IN
and EXISTS
often produce the same result, but when negated and dealing with NULL
values, they behave differently.
Let's see an example, assume we have these two tables:
orders
order_id | customer_id | amount |
---|---|---|
1 | 100 | 50.00 |
2 | 101 | 75.00 |
3 | 102 | 30.00 |
4 | NULL | 20.00 |
customers
customer_id | name |
---|---|
100 | Bob |
101 | Alice |
102 | Martha |
NULL | John |
Ignore the fact that a well formed customers table would need to have the id always specified and ideally as a constraint. This is just an example.
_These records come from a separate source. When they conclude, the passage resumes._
Calculated properties

HSE06 predicts that HoFe3Cu2 (P6/mmm) has a DOS within ~0.2 eV of EF of 0.392 states/eV per atom, a spin polarization ratio near the Fermi energy of -19.92 % and a highest spin magnetic moment among all atomic sites of 3.874 μB.

PBEsol predicts that GdSH (P-6m2) has a density of 7.015 g/cm³, a mean nearest-neighbour distance of 2.391 Å, a unit cell dimension a of 3.745 Å, a unit-cell parameter c of 3.709 Å and a mean distance between the gadolinium site and the 3 closest atoms of 2.162 Å.

LDA gives Sr4PBiSe (I4mm) a theoretical band-gap energy of 0.23 eV.

HSE06 predicts that LuAlH6 (R-3m) has an electron effective mass m* of 0.28 m_0.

[r²SCAN+rVV10] orthorhombic ordered CdSe0.25S0.75 (Pmn21), Ag interstitial: relaxation volume of one Ag interstitial = 17.2 Å³, change in total magnetization of the cell upon insertion of one Ag atom = 0.00 μ_B
[r²SCAN] rhombohedral Ca2Hf7O16 (R-3), Ag interstitial: relaxation volume of one Ag interstitial = 20.0 Å³, change in total magnetization of the cell upon insertion of one Ag atom = 1 μ_B
[r²SCAN] trigonal Bi2Mg4O9 (P-3c1), Ag interstitial: relaxation volume of one Ag interstitial = 20.6 Å³, change in total magnetization of the cell upon insertion of one Ag atom = 0.00 μ_B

First-principles data

The (130) surface of CaNiO3 [Cmcm] (nonmagnetic calculation) was studied in r²SCAN, where its IP equals 4.54 eV.
The (101) surface of Tl2Au4S3 [Pmmn] was studied in r²SCAN, where its IP equals 5.15 eV.
Within r²SCAN, the (100) surface of Al2F7Ga [Pmc21] is found to have an IP of 4.27 eV.
The (101) surface of Li4Ni3O9Ti2 [C2/m] was studied in r²SCAN, where its IP equals 4.86 eV.
The (0001) surface of AsMo2Te4 [P-3m1] was studied in r²SCAN+rVV10, where its IP equals 4.71 eV.
The (112) surface of Be2SSe [P-4m2] was studied in r²SCAN, where its IP equals 6.44 eV.
Within r²SCAN, the (100) surface of CdAs2 (cadmium diarsenide) [Pna21] is found to have an IP of 4.76 eV.
Within r²SCAN, the (010) surface of BeNO2P [Cc] is found to have an IP of 7.32 eV.
The (10-14) surface of O3-NaO2Sc was studied in r²SCAN, where its IP equals 5.00 eV.
The (111) surface of AlCsSi16 [Fd-3m] was studied in r²SCAN, where its IP equals 3.87 eV.
The (10-10) surface of CCa2N2O3Si [P-62m] was studied in r²SCAN, where its IP equals 4.96 eV.
Within r²SCAN, the (100) surface of AcHO [Pnma] is found to have an IP of 5.04 eV.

MoSTe (P63mc) | PBE+D3(BJ) | crystal density 6.981 g/cm³ | mean nearest-neighbor separation 2.515 Å | a-axis lattice constant 3.317 Å | c-axis length 12.76 Å | average nearest-neighbor distance at the 6-coordinate Mo site 2.565 Å
R8 Si (R-3), +1% biaxial strain in the (0001) plane | SCC-DFTB (tight binding) | energy difference ΔE with respect to the unstrained lattice 2.335 meV atom⁻¹ | mean in-plane normal stress in the tension-positive convention 2.037 GPa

First-principles data

According to r²SCAN with spin–orbit coupling, tetragonal Pd5GaP [P4/mmm] (r2SCAN lattice parameters and atomic positions) (remark: the lattice has imaginary phonons at 295 K in one or more functionals) has a Sharvin conductance per unit area through the (001) plane of 0.243 ×10¹⁵ S/m², a Sharvin conductance per unit area through the (100) plane of 0.185 ×10¹⁵ S/m², a Sharvin conductance per unit area through the (110) plane of 0.193 ×10¹⁵ S/m², a Sharvin conductance per unit area through the (101) plane of 0.198 ×10¹⁵ S/m² and a Sharvin conductance per unit area through the (111) plane of 0.193 ×10¹⁵ S/m². At the r²SCAN with spin–orbit coupling level, orthorhombic HfNiP [Pnma] (relaxed using the r2SCAN functional, b the shortest axis and c the longest) shows a Sharvin conductance per unit area through the (001) plane of 0.331 ×10¹⁵ S/m², a Sharvin conductance per unit area through the (100) plane of 0.423 ×10¹⁵ S/m², a Sharvin conductance per unit area through the (010) plane of 0.292 ×10¹⁵ S/m², a Sharvin conductance per unit area through the (110) plane of 0.332 ×10¹⁵ S/m², a Sharvin conductance per unit area through the (101) plane of 0.400 ×10¹⁵ S/m² and a Sharvin conductance per unit area through the (011) plane of 0.305 ×10¹⁵ S/m². At the PBEsol level, CuAuSn [I4/mmm] (remark: not checked against measurements) shows a Sharvin conductance per unit area through the (001) plane of 0.529 ×10¹⁵ S/m², a Sharvin conductance per unit area through the (100) plane of 0.771 ×10¹⁵ S/m², a Sharvin conductance per unit area through the (110) plane of 0.740 ×10¹⁵ S/m², a Sharvin conductance per unit area through the (101) plane of 0.770 ×10¹⁵ S/m², a Sharvin conductance per unit area through the (111) plane of 0.741 ×10¹⁵ S/m² and a ⟨G/A⟩ in the ballistic limit, averaged over all plane normals of 0.698 ×10¹⁵ S/m². At the LAK level, orthorhombic K6ZnBi5 [Pmmn] (r²SCAN geometry, a < c < b setting) (remark: without dispersion, so weakly bound layers or chains may lie too far apart; its Fermi surface is small, so slight doping could change this greatly) shows a Sharvin conductance per unit area through the (001) plane of 0.00462 ×10¹⁵ S/m², a Sharvin conductance per unit area through the (100) plane of 0.0930 ×10¹⁵ S/m², a Sharvin conductance per unit area through the (010) plane of 0.00702 ×10¹⁵ S/m², a Sharvin conductance per unit area through the (110) plane of 0.0875 ×10¹⁵ S/m², a Sharvin conductance per unit area through the (101) plane of 0.0839 ×10¹⁵ S/m² and a Sharvin conductance per unit area through the (011) plane of 0.00617 ×10¹⁵ S/m². According to r2SCAN, α-ZrSb2 (structure optimized with r2SCAN, axes chosen so that b > a > c) has a Sharvin conductance per unit area through the (111) plane of 0.0898 ×10¹⁵ S/m². According to r²SCAN with spin–orbit coupling, breithauptite (NiSb) (remark: not checked against measurements) has a Sharvin conductance per unit area through the (0001) plane of 0.773 ×10¹⁵ S/m², a Sharvin conductance per unit area through the (10-10) plane of 0.747 ×10¹⁵ S/m², a Sharvin conductance per unit area through the (11-20) plane of 0.751 ×10¹⁵ S/m², a Sharvin conductance per unit area through the (10-11) plane of 0.726 ×10¹⁵ S/m² and a ⟨G/A⟩ in the ballistic limit, averaged over all plane normals of 0.733 ×10¹⁵ S/m². According to LAK, Pd5Ga3 [Pbam] (r2SCAN structure, axes c < a < b) has a Sharvin conductance per unit area through the (111) plane of 0.454 ×10¹⁵ S/m². According to LAK, orthorhombic Mo2CoB2 [Immm] (remark: not checked against measurements) has a Sharvin conductance per unit area through the (001) plane of 0.589 ×10¹⁵ S/m², a Sharvin conductance per unit area through the (100) plane of 0.739 ×10¹⁵ S/m², a Sharvin conductance per unit area through the (010) plane of 0.842 ×10¹⁵ S/m², a Sharvin conductance per unit area through the (110) plane of 0.765 ×10¹⁵ S/m², a Sharvin conductance per unit area through the (101) plane of 0.721 ×10¹⁵ S/m² and a Sharvin conductance per unit area through the (011) plane of 0.779 ×10¹⁵ S/m². At the HSE06 level, tetragonal RhGa3 [P42/mnm] (r2SCAN lattice parameters and atomic positions) shows a Sharvin conductance per unit area through the (001) plane of 0.156 ×10¹⁵ S/m², a Sharvin conductance per unit area through the (100) plane of 0.113 ×10¹⁵ S/m², a Sharvin conductance per unit area through the (110) plane of 0.111 ×10¹⁵ S/m², a Sharvin conductance per unit area through the (101) plane of 0.134 ×10¹⁵ S/m² and a Sharvin conductance per unit area through the (111) plane of 0.129 ×10¹⁵ S/m². At the LAK level, tetragonal Ta2Si [I4/mcm] (remark: not checked against measurements) shows a Sharvin conductance per unit area through the (001) plane of 0.522 ×10¹⁵ S/m², a Sharvin conductance per unit area through the (100) plane of 0.421 ×10¹⁵ S/m², a Sharvin conductance per unit area through the (110) plane of 0.430 ×10¹⁵ S/m², a Sharvin conductance per unit area through the (101) plane of 0.479 ×10¹⁵ S/m², a Sharvin conductance per unit area through the (111) plane of 0.483 ×10¹⁵ S/m² and a ⟨G/A⟩ in the ballistic limit, averaged over all plane normals of 0.466 ×10¹⁵ S/m². According to r²SCAN with spin–orbit coupling, BaSn5 [P6/mmm] (r2SCAN structure) has a Sharvin conductance per unit area through the (0001) plane of 0.226 ×10¹⁵ S/m², a Sharvin conductance per unit area through the (10-10) plane of 0.641 ×10¹⁵ S/m², a Sharvin conductance per unit area through the (11-20) plane of 0.653 ×10¹⁵ S/m² and a Sharvin conductance per unit area through the (10-11) plane of 0.561 ×10¹⁵ S/m². According to r2SCAN, D022 TaPd3 (r2SCAN lattice parameters and atomic positions) has a Sharvin conductance per unit area through the (001) plane of 0.449 ×10¹⁵ S/m², a Sharvin conductance per unit area through the (100) plane of 0.505 ×10¹⁵ S/m², a Sharvin conductance per unit area through the (110) plane of 0.545 ×10¹⁵ S/m², a Sharvin conductance per unit area through the (101) plane of 0.492 ×10¹⁵ S/m² and a Sharvin conductance per unit area through the (111) plane of 0.533 ×10¹⁵ S/m². At the r2SCAN level, orthorhombic Y2ReC2 [Pnma] (relaxed using the r2SCAN functional, b the shortest axis and c the longest) shows a Sharvin conductance per unit area through the (001) plane of 0.230 ×10¹⁵ S/m², a Sharvin conductance per unit area through the (100) plane of 0.346 ×10¹⁵ S/m², a Sharvin conductance per unit area through the (010) plane of 0.244 ×10¹⁵ S/m², a Sharvin conductance per unit area through the (110) plane of 0.311 ×10¹⁵ S/m², a Sharvin conductance per unit area through the (101) plane of 0.308 ×10¹⁵ S/m² and a Sharvin conductance per unit area through the (011) plane of 0.267 ×10¹⁵ S/m². At the LAK level, orthorhombic SrPtIn2 [Cmcm] (r²SCAN geometry, a < c < b setting) shows a Sharvin conductance per unit area through the (001) plane of 0.473 ×10¹⁵ S/m², a Sharvin conductance per unit area through the (100) plane of 0.409 ×10¹⁵ S/m², a Sharvin conductance per unit area through the (010) plane of 0.293 ×10¹⁵ S/m², a Sharvin conductance per unit area through the (110) plane of 0.393 ×10¹⁵ S/m², a Sharvin conductance per unit area through the (101) plane of 0.414 ×10¹⁵ S/m² and a Sharvin conductance per unit area through the (011) plane of 0.441 ×10¹⁵ S/m². At the PBEsol level, hexagonal CaPt5 [P6/mmm] (remark: not checked against measurements) shows a Sharvin conductance per unit area through the (0001) plane of 0.729 ×10¹⁵ S/m², a Sharvin conductance per unit area through the (10-10) plane of 0.526 ×10¹⁵ S/m², a Sharvin conductance per unit area through the (11-20) plane of 0.538 ×10¹⁵ S/m², a Sharvin conductance per unit area through the (10-11) plane of 0.717 ×10¹⁵ S/m² and a ⟨G/A⟩ in the ballistic limit, averaged over all plane normals of 0.652 ×10¹⁵ S/m². At the PBEsol level, Y3Rh3Ga8 [Immm] (r2SCAN structure, axes a < b < c) shows a Sharvin conductance per unit area through the (001) plane of 0.282 ×10¹⁵ S/m², a Sharvin conductance per unit area through the (100) plane of 0.385 ×10¹⁵ S/m², a Sharvin conductance per unit area through the (010) plane of 0.413 ×10¹⁵ S/m², a Sharvin conductance per unit area through the (110) plane of 0.392 ×10¹⁵ S/m², a Sharvin conductance per unit area through the (101) plane of 0.384 ×10¹⁵ S/m² and a Sharvin conductance per unit area through the (011) plane of 0.380 ×10¹⁵ S/m². At the PBEsol level, orthorhombic RbC8 [Fddd] (crystal structure from r²SCAN, cell edges a, b, c in order of increasing length) shows a Sharvin conductance per unit area through the (111) plane of 0.412 ×10¹⁵ S/m². According to PBEsol, hexagonal MgB2 (r2SCAN lattice parameters and atomic positions) has a Sharvin conductance per unit area through the (0001) plane of 0.712 ×10¹⁵ S/m², a Sharvin conductance per unit area through the (10-10) plane of 0.861 ×10¹⁵ S/m², a Sharvin conductance per unit area through the (11-20) plane of 0.862 ×10¹⁵ S/m² and a Sharvin conductance per unit area through the (10-11) plane of 0.829 ×10¹⁵ S/m². At the LAK level, orthorhombic Lu7Te [Cmcm] (crystal structure from r²SCAN, cell edges a, b, c in order of increasing length) (remark: a lower, magnetic state may exist) shows a Sharvin conductance per unit area through the (001) plane of 0.157 ×10¹⁵ S/m², a Sharvin conductance per unit area through the (100) plane of 0.469 ×10¹⁵ S/m², a Sharvin conductance per unit area through the (010) plane of 0.142 ×10¹⁵ S/m², a Sharvin conductance per unit area through the (110) plane of 0.451 ×10¹⁵ S/m², a Sharvin conductance per unit area through the (101) plane of 0.461 ×10¹⁵ S/m² and a Sharvin conductance per unit area through the (011) plane of 0.153 ×10¹⁵ S/m². At the LAK level, 1T-TiSe2 (r2SCAN lattice parameters and atomic positions) (remark: without dispersion, so weakly bound layers or chains may lie too far apart; it has a gap, or nearly one, in some functional, so may be no metal; the lattice has imaginary phonons at 295 K in one or more functionals) shows a Sharvin conductance per unit area through the (0001) plane of 0.0196 ×10¹⁵ S/m², a Sharvin conductance per unit area through the (10-10) plane of 0.0670 ×10¹⁵ S/m², a Sharvin conductance per unit area through the (11-20) plane of 0.0671 ×10¹⁵ S/m² and a Sharvin conductance per unit area through the (10-11) plane of 0.0617 ×10¹⁵ S/m². At the HSE06 level, SrNiGe [Pnma] (r2SCAN structure, axes b < a < c) shows a Sharvin conductance per unit area through the (001) plane of 0.241 ×10¹⁵ S/m², a Sharvin conductance per unit area through the (100) plane of 0.166 ×10¹⁵ S/m², a Sharvin conductance per unit area through the (010) plane of 0.235 ×10¹⁵ S/m², a Sharvin conductance per unit area through the (110) plane of 0.230 ×10¹⁵ S/m², a Sharvin conductance per unit area through the (101) plane of 0.171 ×10¹⁵ S/m² and a Sharvin conductance per unit area through the (011) plane of 0.256 ×10¹⁵ S/m². At the PBEsol level, tetragonal CaRu2Ge2 [I4/mmm] (r2SCAN lattice parameters and atomic positions) shows a Sharvin conductance per unit area through the (001) plane of 0.195 ×10¹⁵ S/m², a Sharvin conductance per unit area through the (100) plane of 0.380 ×10¹⁵ S/m², a Sharvin conductance per unit area through the (110) plane of 0.372 ×10¹⁵ S/m², a Sharvin conductance per unit area through the (101) plane of 0.371 ×10¹⁵ S/m² and a Sharvin conductance per unit area through the (111) plane of 0.369 ×10¹⁵ S/m². At the TASK level, LiB [P63/mmc] (remark: not checked against measurements; the lattice has imaginary phonons at 295 K in one or more functionals) shows a Sharvin conductance per unit area through the (0001) plane of 0.796 ×10¹⁵ S/m², a Sharvin conductance per unit area through the (10-10) plane of 0.191 ×10¹⁵ S/m², a Sharvin conductance per unit area through the (11-20) plane of 0.195 ×10¹⁵ S/m², a Sharvin conductance per unit area through the (10-11) plane of 0.599 ×10¹⁵ S/m² and a ⟨G/A⟩ in the ballistic limit, averaged over all plane normals of 0.438 ×10¹⁵ S/m². According to PBEsol, Y2Ni2Sn [Immm] (r2SCAN structure, axes a < b < c) has a Sharvin conductance per unit area through the (111) plane of 0.499 ×10¹⁵ S/m².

Now, let’s say we want to find orders where the customer_id is not present in the customers table.
Using NOT EXISTS
we would write something like:
SELECT *
FROM orders o
WHERE NOT EXISTS (SELECT 1 FROM customers c WHERE c.customer_id = o.customer_id);
The output, would probably be what we expect:
order_id | customer_id | amount |
---|---|---|
4 | NULL | 20.00 |
Using NOT IN
we would write something like:
SELECT *
FROM orders
WHERE customer_id NOT IN (SELECT customer_id FROM customers);
The output here will be empty!
When we use NOT IN
, SQL checks each value in the orders table against the list of values returned by the subquery. If any value in the subquery result is NULL
, the entire NOT IN
comparison will result in NULL
for each row in the orders table. This is because any comparison with NULL
yields NULL
and NOT IN
needs all comparisons to be TRUE
for a row to be included in the result.
This is not a problem with NOT EXISTS
, because the NOT EXISTS
clause checks for the non-existence of rows that meet the criteria specified in the subquery. It does not perform direct comparisons with NULL
in the same way NOT IN
does. Instead, it simply checks if there are any rows that match the condition. If no such rows exist, the condition is true.